◆ What you are asked to do ◆
Start at the line with "A: The density ρ is 3.42" in the records below, stop at the line with "A: The density ρ is 4.06", and return every line in that span exactly, the two end lines included.

Collected data entries:
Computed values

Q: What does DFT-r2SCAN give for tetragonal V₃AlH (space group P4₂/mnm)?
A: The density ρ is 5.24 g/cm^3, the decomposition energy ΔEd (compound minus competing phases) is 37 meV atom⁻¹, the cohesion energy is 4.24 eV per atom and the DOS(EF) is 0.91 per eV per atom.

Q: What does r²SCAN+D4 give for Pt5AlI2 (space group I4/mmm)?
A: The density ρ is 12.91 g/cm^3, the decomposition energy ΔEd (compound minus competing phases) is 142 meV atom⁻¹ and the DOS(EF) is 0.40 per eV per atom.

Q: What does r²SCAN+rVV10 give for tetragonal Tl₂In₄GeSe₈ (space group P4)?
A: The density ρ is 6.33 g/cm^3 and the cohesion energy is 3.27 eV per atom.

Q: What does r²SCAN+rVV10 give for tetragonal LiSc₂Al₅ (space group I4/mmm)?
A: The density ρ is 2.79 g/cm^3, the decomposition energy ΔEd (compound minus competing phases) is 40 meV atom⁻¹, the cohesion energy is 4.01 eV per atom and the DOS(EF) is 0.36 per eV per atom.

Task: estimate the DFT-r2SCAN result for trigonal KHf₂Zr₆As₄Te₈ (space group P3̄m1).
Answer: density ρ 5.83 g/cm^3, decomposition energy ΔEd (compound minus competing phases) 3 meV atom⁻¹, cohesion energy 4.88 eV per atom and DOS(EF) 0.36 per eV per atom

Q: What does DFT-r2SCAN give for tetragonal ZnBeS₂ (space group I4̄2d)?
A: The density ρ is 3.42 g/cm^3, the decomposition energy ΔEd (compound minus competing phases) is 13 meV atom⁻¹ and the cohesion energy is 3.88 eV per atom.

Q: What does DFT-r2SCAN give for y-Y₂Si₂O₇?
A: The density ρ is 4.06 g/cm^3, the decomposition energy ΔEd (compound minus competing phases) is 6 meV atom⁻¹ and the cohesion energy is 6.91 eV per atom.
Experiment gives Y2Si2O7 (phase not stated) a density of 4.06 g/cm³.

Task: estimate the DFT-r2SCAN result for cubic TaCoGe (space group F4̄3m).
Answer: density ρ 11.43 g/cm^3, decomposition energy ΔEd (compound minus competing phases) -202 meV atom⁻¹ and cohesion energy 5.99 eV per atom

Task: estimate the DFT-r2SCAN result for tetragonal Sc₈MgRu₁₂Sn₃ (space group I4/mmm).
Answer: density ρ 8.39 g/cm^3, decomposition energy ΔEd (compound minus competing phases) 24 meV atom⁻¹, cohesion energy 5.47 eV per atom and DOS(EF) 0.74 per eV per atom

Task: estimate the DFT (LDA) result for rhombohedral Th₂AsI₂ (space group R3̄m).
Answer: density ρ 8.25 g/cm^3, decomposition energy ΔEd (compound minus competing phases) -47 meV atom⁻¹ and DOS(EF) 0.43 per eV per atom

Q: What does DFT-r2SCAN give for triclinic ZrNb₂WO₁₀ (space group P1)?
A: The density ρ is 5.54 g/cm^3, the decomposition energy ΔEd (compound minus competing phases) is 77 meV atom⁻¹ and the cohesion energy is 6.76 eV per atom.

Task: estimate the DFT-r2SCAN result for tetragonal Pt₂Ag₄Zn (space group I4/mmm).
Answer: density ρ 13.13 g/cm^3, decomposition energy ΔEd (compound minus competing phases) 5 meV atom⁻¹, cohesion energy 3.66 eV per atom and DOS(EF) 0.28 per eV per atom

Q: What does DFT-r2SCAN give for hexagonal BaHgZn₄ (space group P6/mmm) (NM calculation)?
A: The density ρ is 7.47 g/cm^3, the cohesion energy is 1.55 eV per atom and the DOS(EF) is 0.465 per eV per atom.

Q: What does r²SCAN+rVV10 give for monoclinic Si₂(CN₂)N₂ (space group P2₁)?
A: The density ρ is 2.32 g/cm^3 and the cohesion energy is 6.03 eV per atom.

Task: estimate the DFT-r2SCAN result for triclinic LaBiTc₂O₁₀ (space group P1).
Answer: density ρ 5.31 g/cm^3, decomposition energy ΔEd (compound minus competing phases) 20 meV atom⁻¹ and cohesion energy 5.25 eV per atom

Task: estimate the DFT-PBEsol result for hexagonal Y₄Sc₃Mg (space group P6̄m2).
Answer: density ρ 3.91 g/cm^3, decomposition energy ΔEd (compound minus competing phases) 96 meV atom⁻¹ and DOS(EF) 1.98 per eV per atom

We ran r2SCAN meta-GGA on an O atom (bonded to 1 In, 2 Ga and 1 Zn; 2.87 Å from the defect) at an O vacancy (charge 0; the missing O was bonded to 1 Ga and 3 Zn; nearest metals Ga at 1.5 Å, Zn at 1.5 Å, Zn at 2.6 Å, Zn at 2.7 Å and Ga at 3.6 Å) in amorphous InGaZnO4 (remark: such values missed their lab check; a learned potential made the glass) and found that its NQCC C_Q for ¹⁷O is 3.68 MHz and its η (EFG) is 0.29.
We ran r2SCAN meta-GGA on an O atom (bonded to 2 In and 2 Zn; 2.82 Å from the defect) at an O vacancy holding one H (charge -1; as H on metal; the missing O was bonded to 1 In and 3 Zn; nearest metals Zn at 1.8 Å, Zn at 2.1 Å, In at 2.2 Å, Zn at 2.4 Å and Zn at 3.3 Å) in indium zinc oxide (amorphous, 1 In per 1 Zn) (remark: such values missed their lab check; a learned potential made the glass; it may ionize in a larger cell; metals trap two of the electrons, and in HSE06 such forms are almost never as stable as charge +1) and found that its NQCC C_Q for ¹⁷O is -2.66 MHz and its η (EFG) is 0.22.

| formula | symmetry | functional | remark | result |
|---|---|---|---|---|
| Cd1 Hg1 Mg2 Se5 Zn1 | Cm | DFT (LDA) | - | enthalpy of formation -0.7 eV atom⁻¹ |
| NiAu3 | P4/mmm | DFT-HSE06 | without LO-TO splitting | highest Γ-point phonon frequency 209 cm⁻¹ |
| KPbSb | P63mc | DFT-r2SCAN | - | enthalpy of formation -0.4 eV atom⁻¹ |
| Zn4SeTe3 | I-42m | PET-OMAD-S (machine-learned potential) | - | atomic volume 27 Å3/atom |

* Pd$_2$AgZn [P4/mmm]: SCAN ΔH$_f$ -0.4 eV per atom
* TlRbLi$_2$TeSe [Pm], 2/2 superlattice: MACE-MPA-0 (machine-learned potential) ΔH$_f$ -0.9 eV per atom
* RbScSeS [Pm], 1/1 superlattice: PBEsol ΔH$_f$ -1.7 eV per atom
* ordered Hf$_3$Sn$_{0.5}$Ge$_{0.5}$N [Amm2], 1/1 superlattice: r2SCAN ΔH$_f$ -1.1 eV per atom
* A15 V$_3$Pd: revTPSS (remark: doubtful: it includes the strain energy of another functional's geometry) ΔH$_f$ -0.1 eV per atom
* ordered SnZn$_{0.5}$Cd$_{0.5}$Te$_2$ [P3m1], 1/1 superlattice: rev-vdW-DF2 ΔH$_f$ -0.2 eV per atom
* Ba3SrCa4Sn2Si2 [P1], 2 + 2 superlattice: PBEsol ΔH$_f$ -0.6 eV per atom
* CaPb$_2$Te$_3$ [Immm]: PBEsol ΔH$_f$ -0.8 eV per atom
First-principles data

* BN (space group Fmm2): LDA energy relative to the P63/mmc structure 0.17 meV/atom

--

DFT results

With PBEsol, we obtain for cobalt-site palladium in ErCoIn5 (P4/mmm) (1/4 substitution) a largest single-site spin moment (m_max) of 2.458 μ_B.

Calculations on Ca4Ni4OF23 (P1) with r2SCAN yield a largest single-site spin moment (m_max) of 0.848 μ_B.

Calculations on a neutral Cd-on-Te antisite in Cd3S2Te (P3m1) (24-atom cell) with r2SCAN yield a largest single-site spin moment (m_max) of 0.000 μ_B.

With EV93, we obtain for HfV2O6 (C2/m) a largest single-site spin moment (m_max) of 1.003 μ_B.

* * *

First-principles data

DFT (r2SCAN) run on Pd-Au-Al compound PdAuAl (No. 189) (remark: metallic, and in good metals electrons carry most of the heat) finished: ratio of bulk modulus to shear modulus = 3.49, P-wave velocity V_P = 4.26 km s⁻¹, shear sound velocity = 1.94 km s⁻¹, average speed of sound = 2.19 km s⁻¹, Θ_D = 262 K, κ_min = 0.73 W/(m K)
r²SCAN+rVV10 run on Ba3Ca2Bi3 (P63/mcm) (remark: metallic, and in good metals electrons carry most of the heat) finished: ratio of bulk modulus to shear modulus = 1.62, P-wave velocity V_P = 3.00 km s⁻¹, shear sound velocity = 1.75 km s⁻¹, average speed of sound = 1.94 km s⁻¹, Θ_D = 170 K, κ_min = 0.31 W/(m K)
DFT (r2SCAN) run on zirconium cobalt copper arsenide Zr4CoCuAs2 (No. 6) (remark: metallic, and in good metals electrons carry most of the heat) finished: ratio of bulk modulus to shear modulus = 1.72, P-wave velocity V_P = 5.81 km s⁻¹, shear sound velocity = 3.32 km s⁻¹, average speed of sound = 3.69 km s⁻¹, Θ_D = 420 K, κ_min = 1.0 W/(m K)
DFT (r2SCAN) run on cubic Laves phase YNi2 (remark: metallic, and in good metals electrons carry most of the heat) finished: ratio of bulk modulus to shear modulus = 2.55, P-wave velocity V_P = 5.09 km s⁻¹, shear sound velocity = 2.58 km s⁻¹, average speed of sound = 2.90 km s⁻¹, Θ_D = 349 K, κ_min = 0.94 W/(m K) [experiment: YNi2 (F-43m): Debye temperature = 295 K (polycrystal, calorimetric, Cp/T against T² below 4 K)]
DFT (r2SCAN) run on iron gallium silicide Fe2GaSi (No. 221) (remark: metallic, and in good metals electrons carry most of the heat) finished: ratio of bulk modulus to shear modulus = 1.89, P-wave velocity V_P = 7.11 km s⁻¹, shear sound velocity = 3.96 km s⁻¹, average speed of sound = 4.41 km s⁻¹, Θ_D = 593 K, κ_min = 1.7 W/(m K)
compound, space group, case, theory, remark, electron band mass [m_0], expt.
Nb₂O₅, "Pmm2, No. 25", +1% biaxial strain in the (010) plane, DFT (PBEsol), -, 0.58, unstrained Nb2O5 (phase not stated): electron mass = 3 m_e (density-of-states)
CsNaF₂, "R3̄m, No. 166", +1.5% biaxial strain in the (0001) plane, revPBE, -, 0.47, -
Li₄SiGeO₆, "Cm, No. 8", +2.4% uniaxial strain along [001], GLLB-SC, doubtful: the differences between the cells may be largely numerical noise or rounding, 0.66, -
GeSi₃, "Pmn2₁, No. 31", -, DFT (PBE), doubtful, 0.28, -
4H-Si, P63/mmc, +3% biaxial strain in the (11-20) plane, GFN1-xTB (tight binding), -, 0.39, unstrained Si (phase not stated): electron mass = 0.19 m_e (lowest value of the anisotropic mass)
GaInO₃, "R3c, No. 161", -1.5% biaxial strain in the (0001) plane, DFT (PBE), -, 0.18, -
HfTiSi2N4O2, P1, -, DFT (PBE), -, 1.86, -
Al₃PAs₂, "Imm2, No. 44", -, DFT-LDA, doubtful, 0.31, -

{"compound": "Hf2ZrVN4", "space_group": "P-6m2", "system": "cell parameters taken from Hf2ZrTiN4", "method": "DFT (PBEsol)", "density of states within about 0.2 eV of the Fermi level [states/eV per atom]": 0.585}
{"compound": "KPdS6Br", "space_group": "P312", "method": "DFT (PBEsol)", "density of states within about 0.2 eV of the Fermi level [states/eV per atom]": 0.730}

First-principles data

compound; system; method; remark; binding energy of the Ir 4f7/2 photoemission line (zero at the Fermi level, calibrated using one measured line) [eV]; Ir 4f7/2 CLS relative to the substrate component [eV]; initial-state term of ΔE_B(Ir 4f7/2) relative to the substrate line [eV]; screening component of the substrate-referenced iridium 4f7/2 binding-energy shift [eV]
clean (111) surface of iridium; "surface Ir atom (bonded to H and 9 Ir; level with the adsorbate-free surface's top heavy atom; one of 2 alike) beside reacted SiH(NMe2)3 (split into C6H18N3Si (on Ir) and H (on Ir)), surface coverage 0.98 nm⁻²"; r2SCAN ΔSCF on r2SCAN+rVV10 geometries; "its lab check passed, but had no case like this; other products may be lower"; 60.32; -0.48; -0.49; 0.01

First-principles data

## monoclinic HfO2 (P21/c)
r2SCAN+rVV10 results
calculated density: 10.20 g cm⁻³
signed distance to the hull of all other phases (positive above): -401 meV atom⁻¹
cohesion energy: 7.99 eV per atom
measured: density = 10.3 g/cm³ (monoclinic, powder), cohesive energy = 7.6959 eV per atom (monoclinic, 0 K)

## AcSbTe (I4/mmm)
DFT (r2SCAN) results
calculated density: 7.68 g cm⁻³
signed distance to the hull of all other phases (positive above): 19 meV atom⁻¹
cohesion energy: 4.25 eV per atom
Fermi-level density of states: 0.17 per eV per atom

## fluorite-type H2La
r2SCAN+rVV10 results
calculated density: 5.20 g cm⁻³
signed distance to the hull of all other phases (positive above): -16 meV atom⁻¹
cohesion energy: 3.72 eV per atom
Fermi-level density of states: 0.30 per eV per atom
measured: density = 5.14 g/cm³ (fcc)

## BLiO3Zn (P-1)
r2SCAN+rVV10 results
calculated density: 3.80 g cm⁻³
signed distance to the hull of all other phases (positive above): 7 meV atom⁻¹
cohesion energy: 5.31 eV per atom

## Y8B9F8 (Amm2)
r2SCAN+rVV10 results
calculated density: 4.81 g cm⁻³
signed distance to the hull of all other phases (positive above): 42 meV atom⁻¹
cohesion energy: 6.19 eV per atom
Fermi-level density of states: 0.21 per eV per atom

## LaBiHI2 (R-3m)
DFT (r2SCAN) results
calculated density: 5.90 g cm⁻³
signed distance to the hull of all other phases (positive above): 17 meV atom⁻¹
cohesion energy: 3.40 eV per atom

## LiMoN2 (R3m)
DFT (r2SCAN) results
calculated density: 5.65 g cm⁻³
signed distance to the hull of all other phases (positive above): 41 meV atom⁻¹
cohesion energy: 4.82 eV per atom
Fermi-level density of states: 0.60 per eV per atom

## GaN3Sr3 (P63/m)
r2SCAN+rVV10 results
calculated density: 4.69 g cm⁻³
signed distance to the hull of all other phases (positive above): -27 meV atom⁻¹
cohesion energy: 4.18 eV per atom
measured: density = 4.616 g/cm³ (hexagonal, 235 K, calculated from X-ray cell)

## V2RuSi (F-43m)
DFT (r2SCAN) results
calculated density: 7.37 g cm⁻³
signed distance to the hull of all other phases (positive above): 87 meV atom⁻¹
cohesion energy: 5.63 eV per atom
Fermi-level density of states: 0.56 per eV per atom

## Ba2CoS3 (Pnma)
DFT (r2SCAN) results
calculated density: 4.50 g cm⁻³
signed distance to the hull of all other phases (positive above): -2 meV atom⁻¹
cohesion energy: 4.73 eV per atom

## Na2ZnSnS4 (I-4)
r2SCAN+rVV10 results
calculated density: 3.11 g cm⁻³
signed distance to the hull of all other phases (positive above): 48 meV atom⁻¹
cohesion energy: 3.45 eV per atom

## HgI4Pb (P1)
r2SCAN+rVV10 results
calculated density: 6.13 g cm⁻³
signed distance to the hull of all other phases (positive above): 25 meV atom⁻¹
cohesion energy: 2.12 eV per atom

◆ Result for this exercise ◆
A: The density ρ is 3.42 g/cm^3, the decomposition energy ΔEd (compound minus competing phases) is 13 meV atom⁻¹ and the cohesion energy is 3.88 eV per atom.

Q: What does DFT-r2SCAN give for y-Y₂Si₂O₇?
A: The density ρ is 4.06 g/cm^3, the decomposition energy ΔEd (compound minus competing phases) is 6 meV atom⁻¹ and the cohesion energy is 6.91 eV per atom.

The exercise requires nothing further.